30th Anniversary is a compilation of twelve games from Street Fighters early days, starting from the original Street Fighter and ending at 3rd Strike. From the main menu, you choose which mode you want to play (arcade, local, or online) then pick the games from the applicable list, allowing you to jump straight into the action. Unfortunately, the collection is a bit too worried about keeping you in the action, that certain details are lost during local vs. and online play. For example, win quotes are completely removed when fighting against a human player. Instead, you are taken to a rematch screen and upon selecting no transferred back to the character select screen. You cannot select a new stage unless you back out completely from the game. While this does get you back in the action quicker, it also loses a part of the charm of Street Fighter. Seeing your character’s win quote gave a sense of pride, and to have that removed takes away some of the impact of winning.

Gameplay is sound. Each entry maintains its own unique features, from the first Street Fighters overall lack of polish, to Super Turbo’s speed, to the Isms of Alpha 3, it’s all here. Each entry is the base game, so players unfortunately shouldn’t expect to see characters from the Alpha 2 gold or Alpha 3 max make an appearance (though Alpha 3 does list some ways to play as hidden fighters and other modes). While everything seems reminiscent of arcades past, the difficulty has been found to be much higher for Super Turbo than it was originally (now found as a bug, thanks to the community at large). This doesn’t dampen the experience with the overall collection however.
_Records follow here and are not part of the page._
At the transition-state theory with Eckart tunneling on ωB97M-V//ωB97X-D3(BJ) level, the gas-phase reaction CH3CH2SH + SiH(OSiH3)3 → H2 + Si(OSiH3)3(SCH2CH3) (second reactant: a molecular model of a hydride; surface modeled: silica) (remark: not checked against measurements) shows a common logarithm of the high-pressure limiting rate coefficient in cm³ molecule⁻¹ s⁻¹ at 100 °C of -42.5, a common logarithm of the high-pressure limiting rate coefficient in cm³ molecule⁻¹ s⁻¹ at 200 °C of -37.0, a common logarithm of the high-pressure limiting rate coefficient in cm³ molecule⁻¹ s⁻¹ at 300 °C of -33.4 and a common logarithm of the high-pressure limiting rate coefficient in cm³ molecule⁻¹ s⁻¹ at 400 °C of -30.7.

According to transition-state theory with Eckart tunneling on r2SCAN-D4//ωB97X-D3(BJ), the gas-phase ligand exchange Ru(EtCp)2 + Al(CH3)3 → Ru(EtCp)(CH3) + Al(EtCp)(CH3)2 (remark: not checked against measurements; in ωB97M-V at 300 °C it's limited by the products' separation, so only an upper bound) has a common logarithm of the high-pressure limiting rate coefficient in cm³ molecule⁻¹ s⁻¹ at 100 °C of -48.4, a common logarithm of the high-pressure limiting rate coefficient in cm³ molecule⁻¹ s⁻¹ at 200 °C of -39.7, a common logarithm of the high-pressure limiting rate coefficient in cm³ molecule⁻¹ s⁻¹ at 300 °C of -34.0 and a common logarithm of the high-pressure limiting rate coefficient in cm³ molecule⁻¹ s⁻¹ at 400 °C of -30.4.

According to transition-state theory with Eckart tunneling on PW6B95-D3(BJ)//ωB97X-D3(BJ), the gas-phase reaction NH3 + Si(OH)(OSiH3)3 → H2O + Si(NH2)(OSiH3)3 (second reactant: a molecular model of a lone silanol; surface modeled: silica) (remark: not checked against measurements) has a common logarithm of the high-pressure limiting rate coefficient in cm³ molecule⁻¹ s⁻¹ at 100 °C of -33.6, a common logarithm of the high-pressure limiting rate coefficient in cm³ molecule⁻¹ s⁻¹ at 200 °C of -29.7, a common logarithm of the high-pressure limiting rate coefficient in cm³ molecule⁻¹ s⁻¹ at 300 °C of -27.1 and a common logarithm of the high-pressure limiting rate coefficient in cm³ molecule⁻¹ s⁻¹ at 400 °C of -25.2.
Computed values

formula & symmetry & case & theory & remark & result \\
\hline
Al3Sc & Pm-3m & free-standing 0.93 nm diameter [111] nanowire, 28 atoms per repeat, as Al21Sc7, 300 K, current along the wire & r²SCAN & not checked against measurements; magnetic here, unlike the bulk, perhaps spuriously; another spin state competes; the k-mesh may miscount a channel & ballistic conductance G$_{b}$ with E$_{F}$ shifted by -0.2 eV 3.51 G₀; ballistic conductance G$_{b}$ with E$_{F}$ shifted by -0.1 eV 1.75 G₀; ballistic conductance G$_{b}$ with E$_{F}$ shifted by +0.1 eV 1.73 G₀; ballistic conductance G$_{b}$ with E$_{F}$ shifted by +0.2 eV 2.57 G₀ \\
clean Si(001)-2×1 & - & reaction SnH4(g) → SnH3* + H* (dissociative adsorption) at neighbouring atoms of two dimers in one row (bare Si and bare Si), 2.36 nm² cell & r²SCAN+rVV10 & not checked against measurements; a state with two lone dangling bonds may have a lower, spin-polarized form & E(product) − E(separated reactants) -2.47 eV \\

Anniversary Collection supports online multiplayer for Alpha 3, Street Fighter 2: Hyper Fighting, Super Turbo, and 3rd Strike. Modes include standard ranked, casual, and lobby matches, as well as options that allow you to take on challengers while going through the game’s arcade mode. Unfortunately these options are heavily impacted by the game’s poor UI design and shoddy at best netplay. For one, the game supports no options on who you want to fight, whether it be fighters of higher rank or better connection. You’re paired at random, leading me to get opponents with much worse connection and many more wins under their belt. The way you’re paired is rather dull, with two rectangles at opposite corners of the screen displaying your user names to one another with generic “wooshing” sounds and no music. This takes you out of the experience and kills a lot of the excitement, only to put a little bit back when you go into the character select screen. It’s annoying and I wish it was implemented better. On the PlayStation 4, the netplay is decent. Matches run smoothly, with 2/5 experiencing some sort of stutter or lag, but this isn’t praise. The Switch version is abysmal, with almost every match I played having some sort of lag or stutter issue. This lag lead to many frustrations both with dropped inputs and poor reads on opponents.
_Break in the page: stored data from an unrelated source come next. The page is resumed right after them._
Simulation summary

Compound & Symmetry & System & Functional & Remark & Result \\
\hline
cobalt disilicide(3 3 5) slab & - & CaF₂ structure, non-reconstructed, cut off-axis from (111), complete Si–Co–Si sandwich atop each terrace, step-edge termination with the third lowest PBEsol energy midway between the Si-rich and Co-rich limits, fewest neighbors on Co (4), 1 fewer Si per edge repeat than bulk and terraces account for & LDA on rescaled PBEsol geometries & not checked against measurements & specific surface energy (chemical potentials midway between the pure elements' limits) 2.33 J/m^2 \\
amorphous Ga-Zn oxide (Ga:Zn = 2:1) & - & Zn atom (neighbours O at 1.98, 1.98, 2.06 and 2.15 Å; nearest metal Ga at 2.82 Å; 2.01 Å from the defect) at an O vacancy (charge +1; the missing O was bonded to 2 Ga and 1 Zn; nearest metals Ga at 1.6 Å, Zn at 2.0 Å, Ga at 2.5 Å, Zn at 2.9 Å and Ga at 3.1 Å) & LAK on r2SCAN geometries & not checked against measurements; a learned potential made the glass; the isotropic part lacks core polarization; this form is never the stable one in HSE06 & isotropic HFCC of ⁶⁷Zn 34.5 MHz; zinc-67 principal hyperfine parameter A of smallest magnitude 29.5 MHz; principal value of A(⁶⁷Zn) with the second-largest magnitude 32.8 MHz; principal ⁶⁷Zn HFCC (largest in magnitude) 41.0 MHz \\
SiICH2CHCH2 on the mixed nickel/silicon-terminated NiSi (111) surface & - & - & optB88-vdW//rev-vdW-DF2 & the same calculation in rev-vdW-DF2 missed its lab check; the surface itself rearranges & E_form using CH4, SiH4, HI and H2 gases as references -0.04 eV \\
dissociative ionization of gaseous InOF into InO + F⁺ + 2 e⁻ by electron impact & - & - & PBE0-D3(BJ)//ωB97X-D3(BJ) & not checked against measurements & thermodynamic energy threshold E_thr at 0 K 21.25 eV \\
Cu (111), bare & - & tetrakis(dimethylamido)hafnium adsorbed on a full inhibitor layer of thiophene (bound by thiophene → C4H3S* + ½ H2; 4.7 per nm²), less one molecule per cell,, 1.48 nm² of surface per supercell & transition-state theory on optB88-vdW//r2SCAN+rVV10 & not checked against measurements; with estimated vibrations & Arrhenius desorption activation energy of the intact molecule at 250 °C 0.90 eV; common logarithm of k_des in s⁻¹ for the molecularly adsorbed species leaving intact at 150 °C 8.3; common logarithm of k_des in s⁻¹ for the molecularly adsorbed species leaving intact at 250 °C 10.4; common logarithm of k_des in s⁻¹ for the molecularly adsorbed species leaving intact at 350 °C 11.8 \\
amorphous indium gallium zinc oxide with an atomic ratio of In:Ga:Zn = 5:1:3 & - & O atom (bonded to 1 Ga and 2 Zn at 1.85 to 1.95 Å), quenched structure 1, no defects & r2SCAN & such values missed their lab check; a learned potential made the glass & ¹⁷O quadrupole coupling C_Q (eQV_zz/h) 4.14 MHz; ηQ 0.43 \\
the reaction Ti(NH2)Cl* → Ti(NH)Cl* + H* on N/Ti-terminated TiN(100) & - & - & RPBE//rev-vdW-DF2 & this method puts whole depositions too far uphill & reaction energy E_rxn, non-interacting separate adsorbates 0.62 eV \\
oxygen–silver neutral-atom pair in isolation & - & unrestricted formalism, lowest electronic state obtained & scalar-relativistic r2SCAN & - & net unpaired electron count at an internuclear distance of 1.8 Å 1 \\
BCl3(a) → BCl2(a) + Cl(a) on the Mo(321) surface with a preadsorbed boron density of 23.4 atoms/nm² & - & slab area 1.11 × 10⁻¹⁴ cm² per cell & rev-vdW-DF2 & this method missed its lab check on clean surfaces' barriers; the layer has a lower arrangement that the search missed; the saddle has no imaginary mode on a rigid slab; the surface itself rearranges; counts from the reactant's rearranged layer & saddle-point energy with respect to the gaseous reactant -0.92 eV \\
HfZrO4 & P21 & interstitial Ti, an ordered alloy & r2SCAN with HSE06 band edges & a lower state may be missing; less sure for a partly filled d or f shell; a charge may not be stable; the host's gap may be too narrow & (+2/+1) defect level above the top of the valence band 4.12 eV; (+2/+1) defect level below the bottom of the conduction band 1.59 eV; (+1/0) defect level above the top of the valence band 4.28 eV; (+1/0) defect level below the bottom of the conduction band 1.42 eV \\
H transfer from adsorbed CH3O to the Si/Ti-terminated C54-TiSi2(131) surface (unit cell with a < b < c) to give HCHO* and H* & - & - & harmonic transition-state theory on r2SCAN+rVV10//rev-vdW-DF2 & the same calculation in rev-vdW-DF2 missed its lab check on barriers; the surface itself rearranges; the barrier may be too low, as DFT didn't follow the whole path & base-10 logarithm of the forward reaction rate constant in s⁻¹ at 200 °C -2.1; base-10 logarithm of the forward reaction rate constant in s⁻¹ at 300 °C 0.2; base-10 logarithm of the forward reaction rate constant in s⁻¹ at 400 °C 1.8; 300 °C reverse rate constant per site at unit coverages, log10(k/s⁻¹) 4.9 \\
interstitial H2O (molecular or as 2 OH) in a-In-Ga-Zn-O with In:Ga:Zn = 4:2:3 & - & at a site beside a void where it rests at charge 0 as two hydroxyls, with O bonded to Zn at 2.02 Å, In at 2.18 Å, In at 2.43 Å, and O bonded to Zn at 2.01 Å, Zn at 2.07 Å, In at 2.42 Å & HSE06 (relaxed in HSE06) & a learned potential made the glass; not checked against measurements, and a related check on crystals missed; one site in one model & reaction energy for dissociation of the molecule into two hydroxyls -0.38 eV \\
methylated amorphous SiO2 with 2.8 × 10¹⁴ Si-CH3/cm² and 1.4 × 10¹⁴ OH/cm² (SiOCH model) & - & reaction C-H* + RuO4 → C-(RuO4·H)* at a full inhibitor layer of butyltrihydroxysilane (bound by Si(nBu)(OH)3 → SiC4H11O3* + H*; 2.8 per nm²), lateral cell area 1.45 nm², under 10 Pa of gas & transition-state theory on HSE06-D3(BJ)//r2SCAN+rVV10 & not checked against measurements; an unconfirmed saddle; one patch of a glass that a learned potential made; the slab may have a lower form; with estimated vibrations & log₁₀ of the net reaction rate per surface site (s⁻¹) at 150 °C, side reactions ignored -10.7; log₁₀ of the net reaction rate per surface site (s⁻¹) at 250 °C, side reactions ignored -8.7; log₁₀ of the net reaction rate per surface site (s⁻¹) at 350 °C, side reactions ignored -7.2 \\
a-TiO2 & - & one H2O molecule & transition-state theory on PBE0-D3(BJ) on r2SCAN+rVV10 geometries & not checked against measurements; a learned potential made the glass; may hold only below about 10^1 Pa; for the intact gas, which may also react with the glass; uncertain by an order of magnitude or more; a real film may be far more permeable; in some cells the gas reacts beyond the saddle, or a lower path may be missing, or the gas only turns or shifts at the saddle & 5-cell median of log₁₀ permeability at 25 °C in the dilute limit, with permeability in mol·m/(m²·s·Pa) -42.8 \\
OH adsorbed on θ-TaN(0001), with a full layer of NH in the places of the next N & - & coverage 1.12 per nm², intact & r2SCAN+rVV10 & an idealized termination; at best metastable, as a reacted form is lower in r2SCAN+rVV10; a bond of the surface opens & shortest O(adsorbate)-Ta(surface) bond length 1.96 angstrom; largest Δd(O-H) on adsorption -0.011 angstrom \\
the aqueous cleavage of the Si-O bond of Si(OH)F2-OSiH3 (a cluster model of SiO2) by NH3 & - & 3 further explicit waters, etchant at 1 mol/L, associative path & DLPNO-CCSD(T)/CBS//B3LYP-D4 plus ωB97M-V/SMD solvation & this method missed its lab check; the change with temperature is unreliable & log10 of the per-bond transition state theory rate in s⁻¹ at 80 °C in 1 M etchant -0.4 \\
the gas-phase dissociative ionization e⁻ + Rh(MeCp)(CO)2 → Rh(CO)2 + MeCp⁺ + 2 e⁻ & - & - & ωB97M-V//ωB97X-D3(BJ) & not checked against measurements; a ground state's spin is unsure & thermodynamic energy threshold E_thr at 0 K 11.69 eV \\
the gas-phase dissociation NiH2 → NiH + H & - & - & ωB97M-V//ωB97X-D3(BJ) & not checked against measurements; a ground state's spin is unsure & bond dissociation energy at 0 K 1.96 eV \\
tetragonal P42/nmc ZrO2 with Gd substituting 12.5% of the cation sites and charge-compensating vacancies on 3.12% of the O sites & - & in-plane cell vectors of the polar phase's (111) plane scaled by -2% biaxial strain, own orientation of lowest energy, one special quasi-random Zr28Gd4O62 cell & PBEsol & not checked against measurements; the tetragonal cell is distorted, and is tetragonal only on average & smallest pseudocubic lattice constant 5.112 angstrom; intermediate edge length of the pseudocubic cell 5.126 angstrom; longest pseudocubic lattice constant 5.129 angstrom \\
m-zirconium dioxide & - & defect pair of an oxygen-site vacancy and a hydrogen interstitial defect, charge -1, at a 4-fold site of O, C1 symmetry, atom: the defect's H, with 3 Zr and 2 O as neighbours & r2SCAN & the structure may be metastable in r2SCAN & highest local vibrational mode (LVM) frequency with only this atom allowed to move 1436 1/cm; Einstein wavenumber along the intermediate principal axis (all other atoms fixed) 1056 1/cm; lowest vibrational wavenumber from the single-atom partial Hessian (all other atoms frozen) 602 1/cm \\
diffusion of the O vacancy along the Σ13 (510)[001] symmetric tilt grain boundary in rock-salt MgO & - & q = 0 & HSE06 & not checked against measurements; not relaxed in its magnetic state & point-defect segregation energy from bulk MgO (negative if exothermic) -0.65 eV \\
cadmium–gold neutral-atom pair in isolation & - & lowest state found, a positive value means Au is the positive end of the dipole & scalar-relativistic r2SCAN & - & permanent dipole moment (PDM) at R = 0.4 Å 1.22 D; permanent dipole moment (PDM) at R = 0.45 Å -0.71 D; permanent dipole moment (PDM) at R = 0.5 Å -1.31 D; permanent dipole moment (PDM) at R = 0.6 Å 1.35 D; permanent dipole moment (PDM) at R = 0.7 Å -0.11 D; permanent dipole moment (PDM) at R = 0.8 Å 0.02 D \\
phosphorus–niobium neutral-atom pair in isolation & - & lowest state found, classical two-body scattering using the repulsive portion of V(R), COM collision energy & scalar-relativistic PBE0 & not checked against measurements & elastic momentum-transfer cross section Qm at 100 eV 3.84 Å²; elastic momentum-transfer cross section Qm at 300 eV 2.32 Å²; elastic momentum-transfer cross section Qm at 1000 eV 1.13 Å²; elastic momentum-transfer cross section Qm at 3000 eV 0.541 Å² \\
Cl-doped amorphous In-Zn-O (one Cl_O, In:Zn = 1:3) & - & O site originally coordinated by three Zn at 1.95, 1.98 and 2.01 Å and one In at 2.22 Å & r2SCAN & a learned potential made the glass; not checked against measurements; one site in one model; in a larger cell the conduction band may take its electrons & (+1/-1) defect level below the bottom of the conduction band -1.70 eV \\
O vacancy with added 2 F near the interface of amorphous Al2O3 on β-Ga2O3(-201) & - & a-Al2O3 side of interface 1, d = 1.1 Å & HSE06 & one site in one model; shallow levels aren't counted & stable charge across the gap of β-Ga2O3 0.00 e \\
gas-phase dissociative ionization e⁻ + Ga(CH2SiMe3)Cl2 → Ga(CH2SiMe3)Cl⁺ + Cl + 2 e⁻ & - & - & r2SCAN-D4//ωB97X-D3(BJ) & not checked against measurements & thermodynamic energy threshold E_thr at 0 K 10.98 eV \\
dissociation of adsorbed SiBrCH3 into SiCH3* and Br* on Si-terminated t-MoSi2(112) (tetragonal) & - & - & optB88-vdW//rev-vdW-DF2 & not checked against measurements; the surface itself rearranges & reaction energy E_rxn, non-interacting separate adsorbates -0.22 eV \\
Hf0.5Zr0.5O2:Ga (Pca2₁, 12.5% cation-site substitution, 3.12% of O sites vacant for charge balance) & - & biaxially strained (+2%) (111) film, one Hf14Zr14Ga4O62 special quasi-random supercell, monodomain state, direction 1 the long axis and direction 3 the polar axis, with P measured from fluorite & r2SCAN+rVV10 & not checked against measurements; the polar phase is strongly distorted & elastic stiffness constant C11 268 GPa; elastic stiffness constant C22 349 GPa; elastic stiffness constant C33 356 GPa; elastic stiffness constant C23 119 GPa; elastic stiffness constant C13 71 GPa; elastic stiffness constant C12 108 GPa \\
Cl-terminated Si(001)-(2×1) under +3.0% biaxial strain & - & reaction SiH4(g) + Cl* → H* + SiH3Cl(g) (exchange with a surface group; the two bonds swap partners) at a surface Si atom, slab model with a 2.51 nm² lateral cell & r2SCAN+rVV10 & - & zero-point energy correction to the activation energy from the adsorbed state 0.01 eV; ZPE correction to the apparent activation barrier, measured from the separated reactants 0.03 eV; zero-point correction to E_ads before reaction 0.02 eV; ZPE correction to the reaction energy, separated reactants → separated products 0.03 eV \\
β-Si3N4(0001) surface with 6.0 NH2/nm² and 6.0 NH/nm² & - & reaction N-H* + W(NtBu)2(NMe2)2 → N-W(NtBu)2(NMe2)* + HNMe2 (first ligand exchange), slab model with a 1.50 nm² lateral cell & RPBE//r2SCAN+rVV10 & r2SCAN+rVV10 missed its lab check on barriers & Ea from the adsorbed state 1.99 eV; apparent barrier referenced to separated reactants 2.54 eV; activation energy of the reverse reaction starting from the adsorbed products 0.59 eV; overall reaction barrier, maximum energy rise from any state to a subsequent state, including product desorption 2.54 eV \\
gaseous IrH(PF3)4 & - & name: hydridotetrakis(trifluorophosphine)iridium & binary-encounter-Bethe (BEB) theory on Hartree-Fock orbitals with an ωB97M-V threshold & not checked against measurements; Hartree-Fock's electronic state may differ from DFT's & k_ion (Maxwellian electrons, kBT = 2 eV) 3.2e-16 m³/s; k_ion (Maxwellian electrons, kBT = 3 eV) 2.4e-15 m³/s; k_ion (Maxwellian electrons, kBT = 5 eV) 1.7e-14 m³/s; k_ion (Maxwellian electrons, kBT = 10 eV) 1.1e-13 m³/s \\
gas-phase reaction SiCl(CH3)3 + Si(OH)(NH2)3 → Si(CH3)3(OSi(NH2)3) + HCl & - & second reactant: a molecular model of a silanol on nitride; surface modeled: silicon nitride & r2SCAN-D4//ωB97X-D3(BJ) & not checked against measurements & 298 K reaction enthalpy -12.6 kJ mol⁻¹ \\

Street Fighter 30th Anniversary collection succeeds at compiling arcade games from the fighter’s legacy together in one package but fails on delivering everything that fans wanted. While it is nice being able to play games like Alpha 2 and New Generation (and taking said games on the go with the Switch), the poor netplay hinders the joy to what can only be experienced offline, which is going to be the Arcade mode unless you have friends who enjoy playing classic Street Fighter. If not, you’re enjoyment will be worn thin after a few playthroughs. For now, this is a warrior not ready for the world.